[Work required] According to the abstract on selfish mining, from what amount to what amount did transaction fees spike during the launch of the Babylon protocol in August 2024?

[Document passage]
● ● ● ●

Authors: Maryam Bahrani, Michael Neuder, and S. Matthew Weinberg

Published in: LIPIcs, Volume 354, 7th Conference on Advances in Financial Technologies (AFT 2025)


Abstract
Selfish miners selectively withhold blocks to earn disproportionately high revenue. The vast majority of the selfish mining literature focuses exclusively on block rewards. [Carlsten et al., 2016] is a notable exception, observing that similar strategic behavior is profitable in a zero-block-reward regime (the endgame for Bitcoin’s quadrennial halving schedule) if miners are compensated with transaction fees alone. Neither model fully captures miner incentives today. The block reward remains 3.125 BTC, yet some blocks yield significantly higher revenue. For example, congestion during the launch of the Babylon protocol in August 2024 caused transaction fees to spike from 0.14 BTC to 9.52 BTC, a 68× increase in fees within two blocks. Our results are both practical and theoretical. Of practical interest, we study selfish mining profitability under a combined reward function that more accurately models miner incentives. This analysis enables us to make quantitative claims about protocol risk (e.g., the mining power at which a selfish strategy becomes profitable is reduced by 22% when optimizing over the combined reward function versus block rewards alone) and qualitative observations (e.g., a miner considering both block rewards and transaction fees will mine more or less aggressively respectively than if they cared about either alone). These practical results follow from our novel model and methodology, which constitute our theoretical contributions. We model general, time-accruing stochastic rewards in the Nakamoto Consensus Game, which requires explicit treatment of difficult adjustment and randomness; we characterize reward function structure through a set of properties (e.g., that rewards accrue only as a function of time since the parent block). We present a new methodology to analytically calculate expected selfish miner rewards under a broad class of stochastic reward functions and validate our method numerically by comparing it with the existing literature and simulating the combined reward sources directly.

● ● ● ●

[Information supplied]
Simulation summary

| Crystal | Space group | Case | Method | Remark | Phonon-scattering resonance frequency f_res [THz] |
|---|---|---|---|---|---|
| zinc blende indium phosphide | - | Be substitutional on In (Be_In), q = -1 | HSE06 (partly with r2SCAN force constants) + T-matrix | not checked against measurements; the defect's scattering is probably a little low; a weak resonance can come from the cell's size | 3.3 |
| 4H-silicon carbide | P63mc, hexagonal | Bi substitutional on Si (Bi_Si), polytype 4H, h site of the Si sublattice, defect charge +1 | HSE06 (partly with r2SCAN force constants) + T-matrix | not checked against measurements; the defect's scattering is probably a little low; a weak resonance can come from the cell's size; from a small supercell, whose images affect the defect strongly | 3.5 |
| wurtzite zinc oxide | P63mc, hexagonal | Cd substitutional on Zn (Cd_Zn), charge state q = 0 | PBEsol (partly with r2SCAN force constants) + T-matrix | not checked against measurements | 2.0 |
| diamond (carbon) | - | substitutional Pd (Pd_C), q = +2 | r2SCAN + T-matrix | not checked against measurements | 5.8 |
| diamond cubic Si | Fd-3m | In on Si's site, charge -1 | HSE06 (partly with r2SCAN force constants) + T-matrix | not checked against measurements | 2.4 |
| periclase (magnesium oxide) | - | Nb substitutional on Mg (Nb_Mg), q = +3 | r2SCAN + T-matrix | not checked against measurements; the defect's scattering is probably a little low; a weak resonance can come from the cell's size | 4.8 |
| zinc blende gallium arsenide | F-43m, cubic | Cu at an interstitial site (Cu_i), q = +1 | HSE06 (partly with r2SCAN force constants) + T-matrix | not checked against measurements; the defect's scattering is probably a little low; a weak resonance can come from the cell's size; rough, as it relaxed to another structure than r2SCAN's; that move may be an artifact of one k-point | 1.5 |
| zinc blende indium arsenide | - | Mg substitutional on In (Mg_In), q = -1 | r2SCAN + T-matrix | not checked against measurements; the defect's scattering is probably a little low; a weak resonance can come from the cell's size; the change in the bonds probably reaches beyond the atoms calculated; the host's gap nearly or wholly closes in this functional | 2.4 |
| B3 aluminum antimonide | - | C substitutional on Sb (C_Sb), q = -1 | r2SCAN + T-matrix | not checked against measurements; the defect's scattering is probably a little low; a weak resonance can come from the cell's size | 3.2 |
| zinc-blende BP | F-43m | As on P's site, neutral | HSE06 (partly with r2SCAN force constants) + T-matrix | not checked against measurements | 5.8 |
| beta-silicon nitride | - | vanadium substitutional on Si, charge state -1, 2 unpaired electrons | HSE06 (partly with r2SCAN force constants) + T-matrix | not checked against measurements; the defect's scattering is probably a little low; a weak resonance can come from the cell's size; leaves out scattering by the defect's spin or reorientation; this method makes the pure crystal's conductivity far too high | 4.8 |
| wurtzite GaN | P63mc | K on Ga's site, charge -2 | PBEsol (partly with r2SCAN force constants) + T-matrix | not checked against measurements; the defect's scattering is probably a little low; a weak resonance can come from the cell's size | 2.6 |
| BN | F-43m | interstitial H, charge +1 | HSE06 (partly with r2SCAN force constants) + T-matrix | not checked against measurements; the defect's scattering is probably a little low; a weak resonance can come from the cell's size; from a small supercell, whose images affect the defect strongly; rough, as an atom is too loosely held to be harmonic | 8.1 |
| cubic BAs | F-43m | interstitial Cr, neutral | PBEsol (partly with r2SCAN force constants) + T-matrix | not checked against measurements; from a small supercell, whose images affect the defect strongly | 3.6 |
| ZnInGaO4 | R3m | Sb on In's site, ordered model, charge +2 | HSE06 (partly with r2SCAN force constants) + T-matrix | not checked against measurements; the defect's scattering is probably a little low; a weak resonance can come from the cell's size; the real, disordered material conducts heat much less well | 2.6 |
| B3 aluminum phosphide | - | Ta substitutional on Al (Ta_Al), neutral charge state, spin magnetic moment 2 μ_B | r2SCAN + T-matrix | not checked against measurements; leaves out scattering by the defect's spin or reorientation | 2.1 |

● ● ● ●

[Output for this task] Transaction fees spiked from 0.14 BTC to 9.52 BTC.